Europe struggles to hold its position in global economic structure

The share of the European economy in global GDP is shrinking, which is defined as a catastrophe. According to Josep Borrell, the EU's High Representative for Foreign Affairs and Security Policy, there has been a noticeable decline in the EU's share in the global GDP structure. Over the past few years, the European economy has become a smaller part of the global GDP. Experts fear this trend may continue in the medium term.

Against this backdrop, Josep Borrell is concerned about the growing strategic competition between China and the United States. He believes that the eurozone countries could become the main victims of this rivalry. He added that the competition between Washington and Beijing could define the main direction of world development in the next decade.

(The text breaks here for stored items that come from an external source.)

Ge -17.63 -10.177 7.201
Ge -12.612 -10.149 7.19
Ge -10.084 -5.776 7.19
Ge -15.129 -5.802 7.421
Ge -12.564 -7.279 7.465
Ge -7.663 -7.282 7.48
Ge -10.075 -2.878 7.452
Ge -5.043 -2.843 7.488
O -6.626 -5.999 8.34
O -11.655 -5.898 8.345
O -14.134 -10.273 8.384
O -9.076 -10.27 8.411
O -16.97 -8.75 8.352
O -11.951 -8.788 8.403
O -14.21 -7.083 8.376
O -9.257 -7.062 8.405
O -14.486 -4.376 8.41
O -9.412 -4.411 8.365
O -11.723 -2.692 8.384
O -6.698 -2.737 8.362
Zn -10.103 -8.713 8.879
Zn -15.136 -8.749 9.104
Zn -7.579 -4.362 9.098
Zn -12.564 -4.315 9.123

Ge in place of one O atom (Cd8Ge17O47Zn8, charge -1, atomic moments summing to 0.7 μB), loosely relaxed in r2SCAN:
80
Lattice="-10.0792 0 0 -5.0396 -8.7289 0 -5.0396 -2.9096 9.631" pbc="T T T"
Zn -7.18 -7.784 0.503
Zn -12.642 -7.293 0.481
Zn -10.07 -2.848 0.538
Zn -4.994 -2.843 0.508
Ge -8.322 -5.906 0.871
O -10.987 -4.438 1.217
O -3.15 -2.831 1.242
O -8.223 -2.718 1.221
O -8.485 -9.034 1.257
O -13.456 -8.888 1.287
O -10.91 -7.329 1.345
O -5.485 -7.219 1.266
O -13.476 -5.708 1.302
O -5.66 -4.489 1.28
O -11.054 -1.256 1.256
O -6.009 -1.346 1.264
Ge -10.106 -8.747 2.22
Ge -12.552 -4.331 2.175
Ge -7.441 -4.308 2.205
Ge -15.058 -8.719 2.253
Ge -10.072 -5.835 2.413
Ge -7.553 -1.43 2.418
Ge -4.926 -5.8 2.46
Ge -2.525 -1.444 2.452
O -11.578 -9.007 3.442
O -6.541 -8.894 3.373
O -11.6 -5.489 3.389
O -6.463 -5.496 3.448
O -3.921 -4.557 3.419
O -12.013 -2.917 3.384
O -6.975 -2.932 3.36
O -9.137 -1.192 3.404
O -4.102 -1.214 3.415
O -9.571 -7.386 3.453
O -14.517 -7.319 3.454
O -8.985 -4.613 3.484
Cd -12.527 -7.243 4.286
Cd -7.581 -7.184 4.282
Cd -10.057 -2.952 4.314
Cd -5.048 -2.934 4.352
Cd -10.113 -8.757 5.331
Cd -15.169 -8.747 5.309
Cd -7.579 -4.364 5.31
Cd -12.6 -4.345 5.292
O -16.149 -10.484 6.214
O -13.191 -8.661 6.193
O -8.146 -8.685 6.247
O -11.131 -7.013 6.2
O -13.572 -6.059 6.235
O -8.62 -2.693 6.223
O -11.079 -10.487 6.267
O -16.18 -7.06 6.251
O -8.528 -6.091 6.267
O -10.663 -4.321 6.259
O -5.635 -4.317 6.274
O -13.685 -2.702 6.266
Ge -17.702 -10.197 7.207
Ge -12.676 -10.158 7.191
Ge -15.15 -5.819 7.208
Ge -10.115 -5.826 7.215
Ge -12.624 -7.254 7.381
Ge -7.602 -7.282 7.426
Ge -10.142 -2.912 7.413
Ge -5.089 -2.914 7.462
O -14.271 -10.276 8.247
O -11.872 -8.744 8.225
O -14.268 -7.084 8.337
O -9.173 -10.285 8.383
O -17.041 -8.804 8.378
O -9.228 -7.093 8.38
O -6.615 -5.962 8.369
O -11.658 -5.942 8.36
O -14.497 -4.42 8.404
O -9.462 -4.43 8.383
O -11.793 -2.753 8.366
O -6.767 -2.787 8.378
Zn -15.252 -8.709 9.064
Zn -7.639 -4.492 9.125
Zn -10.131 -8.673 9.199
Zn -12.629 -4.393 9.165

Ge in place of one Cd atom (Cd7Ge17O48Zn8, charge +2), loosely relaxed in r2SCAN:
80
Lattice="-10.0792 0 0 -5.0396 -8.7289 0 -5.0396 -2.9096 9.631" pbc="T T T"
Zn -12.628 -7.286 0.509
Zn -7.53 -7.313 0.502
Zn -10.049 -2.878 0.492
Zn -5.027 -2.914 0.514
O -10.753 -7.229 1.194
O -8.509 -5.715 1.195
O -5.907 -4.561 1.227
O -10.939 -4.526 1.191
O -3.147 -2.837 1.212
O -6.026 -1.327 1.226
O -8.38 -8.913 1.287
O -13.587 -5.737 1.279
O -8.237 -2.811 1.29
O -13.485 -8.904 1.389
O -5.699 -7.23 1.356
O -11.018 -1.331 1.379
Ge -12.582 -4.37 2.149
Ge -10.066 -8.73 2.157
Ge -7.556 -4.37 2.158
Ge -15.117 -8.721 2.283
Ge -10.067 -5.825 2.353
Ge -5.039 -5.809 2.461
Ge -7.529 -1.45 2.467
Ge -2.507 -1.471 2.466
O -9.539 -7.326 3.329
O -11.633 -5.533 3.325
O -9.035 -4.619 3.333
O -11.548 -8.954 3.389
O -6.615 -5.532 3.385
O -3.999 -4.58 3.368
O -12.042 -2.978 3.382
O -7.007 -2.963 3.386
O -4.095 -1.194 3.374
O -14.204 -9.821 3.645
O -6.462 -8.969 3.601
O -14.607 -7.363 3.577
Cd -12.532 -7.233 4.303
Cd -7.616 -7.244 4.309
Cd -10.061 -2.998 4.304
Cd -5.035 -2.921 4.349
Ge -15.098 -8.766 5.24
Cd -10.086 -8.77 5.28
Cd -7.521 -4.388 5.29
Cd -12.597 -4.348 5.277
O -15.929 -10.212 6.131
O -13.428 -8.725 6.141
O -15.951 -7.319 6.111
O -11.125 -7.085 6.238
O -13.494 -6.079 6.25
O -8.469 -6.134 6.242
O -10.615 -4.303 6.24
O -11.037 -10.484 6.269
O -8.145 -8.687 6.26
O -5.556 -4.355 6.262
O -13.606 -2.676 6.266
O -8.565 -2.747 6.259
Ge -17.619 -10.166 7.188
Ge -12.625 -10.219 7.193
Ge -15.079 -5.874 7.175
Ge -10.076 -5.842 7.198
Ge -12.602 -7.235 7.448
Ge -7.609 -7.34 7.458
Ge -10.005 -2.956 7.458
Ge -5.028 -2.93 7.489
O -6.572 -6.005 8.233
O -11.678 -2.73 8.247
O -11.958 -8.793 8.253
O -14.128 -10.328 8.383
O -9.081 -10.323 8.428
O -16.969 -8.812 8.38
O -14.233 -7.11 8.372
O -9.227 -7.123 8.38
O -11.609 -5.934 8.375
O -14.446 -4.461 8.423
O -9.387 -4.47 8.385
O -6.682 -2.754 8.421
Zn -15.113 -8.742 9.109
Zn -10.108 -8.743 9.14
Zn -12.562 -4.359 9.128
Zn -7.538 -4.428 9.134

Ge in place of one Cd atom (Cd7Ge17O48Zn8, charge +1, atomic moments summing to 0.9 μB), relaxed in r2SCAN:
80
Lattice="-10.0792 0 0 -5.0396 -8.7289 0 -5.0396 -2.9096 9.631" pbc="T T T"
Zn -12.605 -7.271 0.537
Zn -7.554 -7.308 0.54
Zn -10.044 -2.914 0.539
Zn -5.027 -2.919 0.498
O -13.459 -8.913 1.237
O -8.429 -8.934 1.226
O -10.741 -7.22 1.23
O -5.702 -7.225 1.237
O -13.573 -5.698 1.226
O -8.525 -5.718 1.231
O -10.936 -4.551 1.23
O -5.906 -4.562 1.214
O -8.197 -2.858 1.225
O -3.164 -2.859 1.213
O -11.041 -1.353 1.238
O -6.01 -1.338 1.215
Ge -15.108 -8.741 2.204
Ge -10.07 -8.74 2.163
Ge -12.588 -4.376 2.163
Ge -7.548 -4.377 2.163
Ge -10.067 -5.83 2.416
Ge -5.031 -5.825 2.406
Ge -7.542 -1.466 2.407
Ge -2.511 -1.471 2.407
O -11.56 -8.958 3.365
O -6.533 -8.976 3.362
O -14.561 -7.322 3.36
O -9.505 -7.339 3.358
O -11.656 -5.565 3.358
O -6.614 -5.557 3.364
O -9.046 -4.587 3.358
O -4.006 -4.586 3.355
O -12.034 -2.977 3.365
O -6.984 -2.976 3.356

According to the EU representative, the competitiveness of the European economy is not up to par. “We have to mobilize our resources in order to prevent Europe to loose competitively vis-a-vis the US, also, not only about China. If the gap between the US and the European Union increases, our savings will be rushing to the US capital market," Borrell emphasized. This is facilitated by several factors, including lower energy prices in the United States and the stability of the American financial market.

Previously, experts at Bloomberg predicted new trade conflicts between the United States, Europe, and other countries. Analysts believe that such a scenario is very likely. This is driven by the efforts of the Chinese authorities to avoid a recession by investing in production and boosting exports.